A: The two most important changes Trump wants to make to the JCPOA are 1) eliminating the so-called "sunset clause" in the nuclear agreement to make Iran's nuclear obligations permanent, and 2) to include a clause in the agreement prohibiting Iran from developing ballistic missiles. In other words, Trump wants to weaken Iran's deterrence capabilities and weaken its defense posture.

Q: Considering the EU, Russia and China support to the JCPOA and Iran’s opposition to any changes to the nuclear agreement, how realistic is Trump’s requests? Will the EU and other signatories to the deal give up and adhere to his requests?

A: Although it does not appear that the 5+1 JCPOA signatories favor Trump's demands at this time, it is not inconceivable to construct a scenario in which some European countries would cave to Trump's demands and put pressure on Iran to agree to revise the JCPOA.  We have already seen overt and covert attempts to compel Iran to accede to Trump's demands on ballistic missiles.  Iran has to be extremely careful not to fall into another trap.

Q: Are European countries able to resist Trump’s requests?

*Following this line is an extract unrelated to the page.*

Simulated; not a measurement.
{"formula": "Ba4Ge3S9Cl2", "space_group": "P6_3", "property": "an insulator's optical gap, which is its quasiparticle gap less the exciton's binding", "method": {"name": "G₀W₀ with the Bethe–Salpeter equation, starting from the crystal as relaxed in r²SCAN+rVV10", "program": "dft", "as_run": ["Optical gap by G₀W₀ and the Bethe–Salpeter equation, in the DFT code, from r²SCAN's states on its structure from r²SCAN+rVV10. Spin–orbit coupling, phonons and the ions' screening are left out."], "by_quantity": ["optical gap: G₀W₀ and the Bethe–Salpeter equation, for the lowest exciton, which may be dark or indirect"], "in_general": "The lowest singlet exciton's binding energy is taken off G₀W₀'s gap from r²SCAN, which copper can make 1 eV too low. Spin–orbit coupling, phonons and the ions' screening are left out. The result missed 45 measured optical gaps above 3 eV by 0.4 eV on average, against HSE06's 0.8. It was 0.3 eV too high in d⁰ and f⁰ oxides under 5 eV, probably partly because our basis is incomplete, and averaged 0.3 too low above 5 eV. The DFT code calculates the quasiparticle levels and solves the equation. Our own scripts extrapolate both in k-points and basis, subtract the binding from the gap, and use the Wannier–Mott formula for an exciton that is too wide.", "caveats": ["No parameter was fitted to measurement, but r²SCAN is G₀W₀'s usual start here because it came nearest to measured gaps in tests, which may have included this crystal."]}, "notes": ["Optical gap by G₀W₀ and the Bethe–Salpeter equation, in the DFT code, from r²SCAN's states on its structure from r²SCAN+rVV10. Spin–orbit coupling, phonons and the ions' screening are left out."], "structure": {"cell": {"a": 9.787, "c": 12.058}, "sites": [["Ba", "2b", "1/3", "2/3", 0], ["Ba", "6c", 0.076, 0.3294, 0.6836], ["Ge", "6c", 0.1154, 0.4459, 0.3524], ["S", "6c", 0.0707, 0.7535, 0.9393], ["S", "6c", 0.0863, 0.4241, 0.1738], ["S", "6c", 0.1147, 0.6635, 0.4164], ["Cl", "2a", 0, 0, 0.2196], ["Cl", "2b", "1/3", "2/3", 0.7411]], "relaxed_in": "r²SCAN+rVV10", "starting_structure": "a measured one from the Crystallography Open Database"}, "values": {"optical_gap_by_G₀W₀_and_the_Bethe–Salpeter_equation_in_eV": 3.92, "energy_of_the_lowest_direct_exciton_by_G₀W₀_and_the_Bethe–Salpeter_equation_in_eV": 3.97, "excess_of_the_least_direct_gap_over_the_band_gap_by_G₀W₀_before_the_exciton_in_eV": 0.05, "binding_energy_of_the_exciton_that_the_optical_gap_counts_in_eV": 0.56, "band_gap_by_G₀W₀_before_the_exciton_in_eV": 4.48, "is_found_to_have_a_dark_or_weak_lowest_exciton_with_no_bright_line_within_0.4_eV_(counted_as_no_if_its_brightness_isn't_calculated)": false}, "notes_on_the_results": {"notes": ["Band gap by G₀W₀: 4.48 eV, indirect, from M to Γ. The least direct gap is 4.53 eV, at Γ. Other k-points, in another valley or along a flat band, lie so near an edge in energy that whether the gap is direct is too close to tell. Taken at face value, the valence band is 0.02 eV lower at H than at M.", "On r²SCAN's bands, all moved by one shift, the equation binds the lowest singlet exciton by 0.58 eV below the least direct gap, with an electronic permittivity of 3.94 in the random-phase approximation, after numerical corrections to the 0.60 and 0.58 eV that meshes of 18 and 27 k-points give. On G₀W₀'s own levels, by a run on a coarse mesh, that becomes 0.56 eV.", "The lowest singlet is weak, with an oscillator strength of about 0.02 per nm³, under the 0.1 that counts as bright. It sets the optical gap all the same, since it can still absorb a little, by itself or with a phonon. The first bright line lies about 18 meV above it.", "Optical gap: 3.92 eV, with a numerical error of about 0.06 eV. The binding energy is taken off the band gap, which lies a little under the least direct one."], "on_the_method": {"uncertainty_of_the_calculation": {"optical gap": "0.06 eV"}}}, "run_times": {"this_calculation": ["G₀W₀@r²SCAN quasiparticle energies with their ground state, 3 runs (36 atoms): from 21 s (1 k-point, 2,421 bands, 100 eV screening cutoff) to 69 s (4 k-points, 2,421 bands, 100 eV screening cutoff) on 16 vCPUs (AMD EPYC), summing to 2.4 min.", "G₀W₀@r²SCAN quasiparticle energies with their ground state, 3 runs (36 atoms): from 86 s (2×2×2 k-mesh, 2,421 bands, 100 eV screening cutoff) to 9.6 min (1 k-point, 9,672 bands, 260 eV screening cutoff) on 60 vCPUs, summing to 13 min.", "r²SCAN single point (36 atoms, 18 k-points): 22 s on 4 vCPUs (AMD EPYC).", "r²SCAN single point (36 atoms, 48 k-points): 14 s on 16 vCPUs (AMD EPYC).", "r²SCAN single point with band energies, 4 runs (36 atoms): from 33 s (48 k-points, bands at 6 k-points) to 73 s (48 k-points, bands at 53 k-points) on 16 vCPUs (AMD EPYC), summing to 3.1 min.", "r²SCAN DFPT permittivity and Born charges with their ground state (36 atoms, 18 k-points, 144-point k-mesh for the field's response in a reduced basis): 8.3 min on 16 vCPUs (AMD EPYC).", "BSE@r²SCAN singlet and triplet excitons with their ground state and RPA screening, 4 runs (36 atoms, 40 valence and 12 conduction bands, 803 empty bands in the screening, 50 eV screening cutoff): from 2.8 min (2×2×2 k-mesh) to 10 min (3×3×3 k-mesh) on 16 vCPUs, summing to 27 min.", "BSE@r²SCAN singlet and triplet excitons with their ground state and RPA screening (36 atoms, 2×2×2 k-mesh, 66 valence and 47 conduction bands, 2,621 empty bands in the screening, 110 eV screening cutoff): 12 min on 32 vCPUs (AMD EPYC).", "BSE@G₀W₀@r²SCAN singlet exciton with its quasiparticle energies and ground state (36 atoms, 18 k-points, 40 valence and 12 conduction bands, 2,271 empty bands in the screening, 100 eV screening cutoff): 78 min on 32 vCPUs (AMD EPYC).", "Together these used 72 vCPU-hours."]}}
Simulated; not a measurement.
{"formula": "Pu3SeBr7", "space_group": "P3m1", "property": "refractive index and optical absorption", "method": {"name": "r²SCAN+rVV10 by independent particles, moved to HSE06's gap, without excitons, local fields, phonons or spin–orbit coupling", "program": "dft", "known_error": "We have no test on magnets, and in our tests on 54 other crystals with direct gaps over 1.2 eV, it missed the refractive index measured below the gap by 3% on average."}, "notes": ["Spin–orbit coupling, which is left out, splits a partly filled f shell, and may change the gap and this spectrum markedly.", "The onsets share the error of HSE06's gap. We have no test on such magnets, and in our tests on four magnetic dioxides of actinides HSE06 missed the measured gap by 0.3 eV on average.", "The remaining notes are on the crystal's structure and ground state.", "A partly filled 5f shell has several states in r²SCAN, and a calculation can end in one that is up to 0.1 eV per atom above the lowest, with another gap and another ranking of the magnetic orders.", "r²SCAN puts the filled 5f levels of plutonium too high and the empty ones too low, so the real gap may be much wider than r²SCAN's, as it was by 1.5 to 2 eV in our tests of three dioxides.", "With spin–orbit coupling a gap in r²SCAN+rVV10 is usually too narrow, so it needn't be nearer the real one than the gap without.", "r²SCAN+rVV10 can choose the wrong magnetic order, or give one to a crystal that really has none."], "caution": "Some of these results are doubtful; see the notes after them.", "structure": {"cell": {"a": 8.504, "c": 6.249}, "sites": [["Pu", "3d", 0.1621, 0.8379, 0], ["Se", "1a", 0, 0, 0.2402], ["Br", "1b", "1/3", "2/3", 0.7383], ["Br", "3d", 0.4933, 0.5067, 0.2445], ["Br", "3d", 0.8378, 0.1622, 0.7442]], "relaxed_in": "r²SCAN+rVV10", "starting_structure": "a calculated one from the Alexandria database"}, "values": {"refractive_index_at_long_wavelengths": 1.92, "electronic_permittivity": 3.7, "refractive_index_at_589_nm": 1.99, "refractive_index_at_589_nm_by_polarisation": {"across c": 2.05, "along c": 1.86}, "birefringence_at_long_wavelengths": 0.142, "birefringence_at_589_nm": 0.183, "abbe_number": 16, "onset_of_direct_absorption_at_1_per_μm_eV": 2.99, "onset_above_band_gap_eV": 0.06, "onset_of_direct_absorption_at_10_per_μm_eV": 3.42, "direct_absorption_at_589_nm_per_μm": 0, "efficiency_of_an_ideal_solar_cell_0.5_μm_thick_by_direct_absorption_percent": 4.4}, "ground_state": {"method": "r²SCAN+rVV10", "program": "dft", "energy_above_hull_meV_per_atom": 75, "magnetic_order": "ferromagnetic", "kind_of_order_is_decided_in_this_method": false}, "notes_on_the_results": {"notes": ["Every transition is moved up by 2.08 eV, which makes the least direct gap 2.99 eV, as in HSE06. The band gap in HSE06 is 2.93 eV, and without phonons nothing is absorbed between the two.", "The transition across r²SCAN+rVV10's least direct gap, at H, is forbidden or nearly so: its Kane energy 2|p|²/m is under 0.01 eV. No transition at that point up to 3.0 eV higher has a mean Kane energy of 1 eV.", "Some polarisation reaches 1 per μm at 2.99 eV, and at 3.35 eV all of them do, a spread of 0.36 eV. By axis, it is first reached at 2.99 eV across c and 3.35 eV along c.", "Up to 10 eV, the mean ε₂, smoothed by 0.1 eV, has peaks of 1.0 at 3.7 eV, 1.9 at 5.2 eV, 2.8 at 6.8 eV and 4.7 at 9.0 eV.", "Sunlight (AM1.5G) offers 2.2 mA/cm² above the band gap of 2.93 eV, of which a film 500 nm thick on a mirror, with no reflection at its front, absorbs 1.8 by direct transitions. With only the radiative loss of a perfect absorber with that gap, a film's efficiency would be 4.4%. That is as uncertain as the absorption near the edge.", "The shift exceeds the gap that it corrects, so the strength of the absorption near the edge is uncertain. Where that absorption is strong, the index is uncertain too, even at long wavelengths. In a magnet one shift for all transitions is crude, and those within an ion's own shell, which colour many such crystals, are missing. Local fields would lower the index and the absorption most for light polarised perpendicular to its layers. In our tests on four layered semiconductors, that index less the one within the layers was 0.2 to 0.6 too high, so a large birefringence may be half the real one, and a small one many times too small or of the wrong sign. With Pu, spin–orbit coupling could lower the edge by anything from almost nothing to about 1.2 eV, and no value from this spectrum is corrected for that. If p, d or f levels of Pu form a band edge, spin–orbit coupling mixes them, which can brighten a weak or forbidden transition, though not one that parity forbids, and can shrink the spread between polarisations. r²SCAN+rVV10 misplaces the f levels of Pu, so the transitions from or to them are unreliable.", "The remaining notes are on the crystal's structure and ground state.", "The ground state's moments on plutonium are the spins alone, without the orbital moments that spin–orbit coupling brings. The real moments on plutonium, and their order, may be quite different, or they may vanish.", "The magnetic order is undecided, since the lowest states are too close to rank with confidence."]}, "run_times": {"this_property": ["HSE06 single point with band energies (11 atoms, 36 k-points, bands at 2 k-points, spin-polarised): 5.2 min on 16 vCPUs (Intel Xeon).", "HSE06 single point with band energies (11 atoms, 36 k-points, bands at 2 k-points, spin-polarised): 2.2 min on 32 vCPUs (AMD EPYC).", "PBEsol+U single point, 2 runs (11 atoms, 9 k-points, spin-polarised): 25 to 37 s each on 4 vCPUs (Intel Xeon).", "PBEsol+U search for the lowest filling of the orbitals (11 atoms, 9 k-points, spin-polarised, light settings): 59 s on 4 vCPUs (Intel Xeon).", "r²SCAN+rVV10 single point with independent-particle optics, 2 runs (11 atoms, 150 k-points, spin-polarised): 2.0 min (1 k-point for the optics, 55 empty bands) and 11 min (103 empty bands, k·p interpolation between the k-points) on 16 vCPUs (Intel Xeon).", "Together these used 6.2 vCPU-hours."]}}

A: They can resist Trump's demands for a short period of time, but if push comes to shove, the European countries will cave in.  Europe has long ceased to act as an effective counterpart to the U.S. in international affairs.

Q: How serious should this threat be taken?

A: The mercurial and unpredictable nature of Trump's decision-making calculus makes it difficult to predict his course of action.  But it is always best if one looks at the worst case scenario and prepare for the worst alternative.  In other words, one needs to hope for the best but prepare for the worst.

Q: What will be the consequences of the possible withdrawal of Trump from the JCPOA for the U.S.? What do you think will be Iran’s possible reaction?

A: For the U.S., Trump's withdrawal from the JCPOA will further damage the already tattered diplomatic reputation of the country and will signal a heightened era of dangerous tensions and conflicts in the Persian Gulf region and beyond.  It will demonstrate to the international community that the signature and words of the U.S. presidents do not mean anything and that Washington cannot be trusted in international negotiations to uphold its commitments.  I am not sure what Iran's possible reaction will be in the event of the U.S. withdrawal from the JCPOA. Hopefully, those in charge of Iran's foreign policy have already prepared a commensurate response beyond issuing condemnatory statements.

Q: What can Iran do to reduce the U.S. pressures?

A: Iran must intensify its diplomatic pressure on Europe to go beyond issuing statements of support for the JCPOA.  Iran must make it very clear to Europe that it cannot speak from both sides of its mouth and start taking concrete and measurable actions to uphold its commitments under the nuclear agreement. The Trump administration will continue to play its cat and mouse game as long as the other parties to the nuclear agreement are willing to play a game with Iran.